The team tested how AI systems’ ability to imitate and innovate differs from that of children and adults. They provided 42 children ages 3 to 7 and 30 adults with text descriptions of everyday objects. In the first part of the experiment, 88% of children and 84% of adults could correctly identify which objects would “go best” with another. In the next stage, 85% of children and 95% of adults innovated on the expected use of everyday objects to solve problems. However, when researchers gave the same text descriptions were given to five large language models, the models performed similarly to humans on the imitation task, with scores ranging from 59% for the worst-performing model to 83% for the best-performing model. The innovation task was far less accurate, however. Effective tools were selected anywhere from 8% of the time by the worst-performing model to 75% by the best-performing model.

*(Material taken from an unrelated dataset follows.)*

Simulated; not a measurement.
{"formula": "Sc4SbTe2Se", "space_group": "P2/m", "property": "optical response and colour of a metal", "method": {"name": "r²SCAN", "program": "dft", "known_error": "In our tests on 21 metals, its reflectance near 633 nm missed the measured one by 4 percentage points in the median, but by 19 to 28 in copper, TiN and AuAl₂, and in an earlier test by 38 in VN."}, "notes": ["The spectrum is that of independent particles, without local fields or spin–orbit coupling. The free electrons' damping isn't calculated, but taken as 0.1 eV. The transitions between bands are smeared by 0.1 eV, and their lifetimes, which would smooth peaks and dips, are left out.", "A reflectance is a flat surface's at normal incidence, and the colour is that of its mirror reflection in daylight. They and ε are means over polarisations. The film is free-standing and has that mean ε, and the sunlight is AM1.5G. The sphere is far smaller than the wavelength, and a value for a range is a mean over photon energy. The dip is the lowest clear local minimum from 390 to 750 nm, and its place is only rough.", "The lowest plasmon is taken as the first energy at which ε₁ rises through zero with an ε₂ under 2, or under 5 if that zero is sharp. The strongest peak of energy loss can lie far higher. Over 8 eV ε₁ often grazes zero, so the plasmon can be many eV wide, and another zero could have counted. Its energy hasn't been tested against measurement."], "values": {"unscreened_plasma_energy_of_free_electrons_eV": 3.24, "least_unscreened_plasma_energy_over_polarisations_eV": 2.72, "polarisation_of_plasmon_and_onset": "in the direction in which the crystal conducts best", "lowest_plasmon_eV": 16.55, "interband_onset_eV": null, "reflectance_percent": {"450 nm": 30, "550 nm": 30, "633 nm": 31, "650 nm": 31}, "permittivity_at_633_nm": {"ε1": 3.4, "ε2": 7.2}, "dip_in_reflectance": {"wavelength_nm": 490, "reflectance_percent": 28}, "interband_ε2": {"0.5 eV": 23, "0.75 eV": 18, "1 eV": 15, "1.25 eV": 11, "1.5 eV": 8.6, "2 eV": 7.0, "3 eV": 7.6, "5 eV": 7.5}, "colour_CIELAB": {"L*": 62, "a*": 1, "b*": 0, "C*": 1}, "sunlight_absorbed_by_an_opaque_piece_percent": 58, "daylight_through_a_10_nm_film_percent": 50, "width_of_hyperbolic_range_eV": 0.0, "absorption_of_a_small_sphere_in_water_um2_per_um3": {"400 to 700 nm": 16, "700 to 1350 nm": 13}, "mean_interband_ε2_from_800_to_2500_nm": 15}, "structure": {"cell": {"a": 7.073, "b": 4.074, "c": 7.126, "beta": 109.24}, "sites": [["Sc", "2m", 0.2727, 0, 0.7804], ["Sc", "2n", 0.2561, 0.5, 0.2281], ["Sb", "1a", 0, 0, 0], ["Te", "1f", 0, 0.5, 0.5], ["Te", "1g", 0.5, 0, 0.5], ["Se", "1e", 0.5, 0.5, 0]], "relaxed_in": "r²SCAN", "starting_structure": "a calculated one from the Alexandria database"}, "ground_state": {"method": "r²SCAN", "program": "dft", "energy_above_hull_meV_per_atom": 60, "magnetic_order": "none"}, "notes_on_the_results": {"notes": ["The free electrons' plasma energy is 3.24 eV (3.6 along b, 3.3 at 18° from a and 2.7 at 37° from c). The plasmon is given for light polarised in the direction in which the crystal conducts best. That polarisation's ε₁ first rises through zero at 1.46 eV, but with an ε₂ of 6.3 that is too damped to count as a plasmon. The lowest zero that is sharp, or has little loss, is the plasmon at 16.55 eV.", "Up to 8 eV, the mean ε₂ of the transitions between bands has a local peak of 9.8 at 4.1 eV. For light polarised in the direction in which the crystal conducts best, the ε₂ of the transitions between bands is already over 1 at 0.3 eV, the lowest energy that is looked at, so no onset is given. A clear window, in which it stays under 1 just above the plasmon, is looked for only where the plasmon lies under 5 eV.", "At 633 nm, depending on the polarisation, the reflectance runs from 29 to 33%, a contrast of 4 points.", "The absorption of a small sphere of it in water has no strong, clear peak between 0.5 and 5 eV, but rises to 51 μm² per μm³ by 5 eV. The sphere's plasmon needs ε₁ near −3.5 and a small ε₂.", "From 0.57 eV to 1.39 eV, ε₁ is negative for one polarisation and positive for another, and that is the widest of several such stretches. But to count as hyperbolic it has to be larger in size than ε₂ in both, and no such range is 0.05 eV wide. Within that stretch it comes nearest at 0.68 eV, where ε is −33 + 15i along b and 12 + 17i perpendicular to the ab plane."]}, "run_times": {"this_property": ["r²SCAN single point with independent-particle optics (8 atoms, 324 k-points, 129 bands, k·p interpolation between the k-points): 3.4 min on 4 vCPUs (AMD EPYC)."]}}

In a related experiment, children could learn how a new machine worked by experimenting and exploring. The large language models struggled to make the same inferences, likely because the answers were not explicitly included in their training data.

According to the researchers, “These models can summarize conventional wisdom but they cannot expand, create, change, abandon, evaluate, and improve on conventional wisdom in the way a young human can.”

AI is still evolving. Researchers say that if AI takes inspiration from children’s curious, active, and intrinsically motivated approach to learning, researchers could design new AI systems able to explore the real world.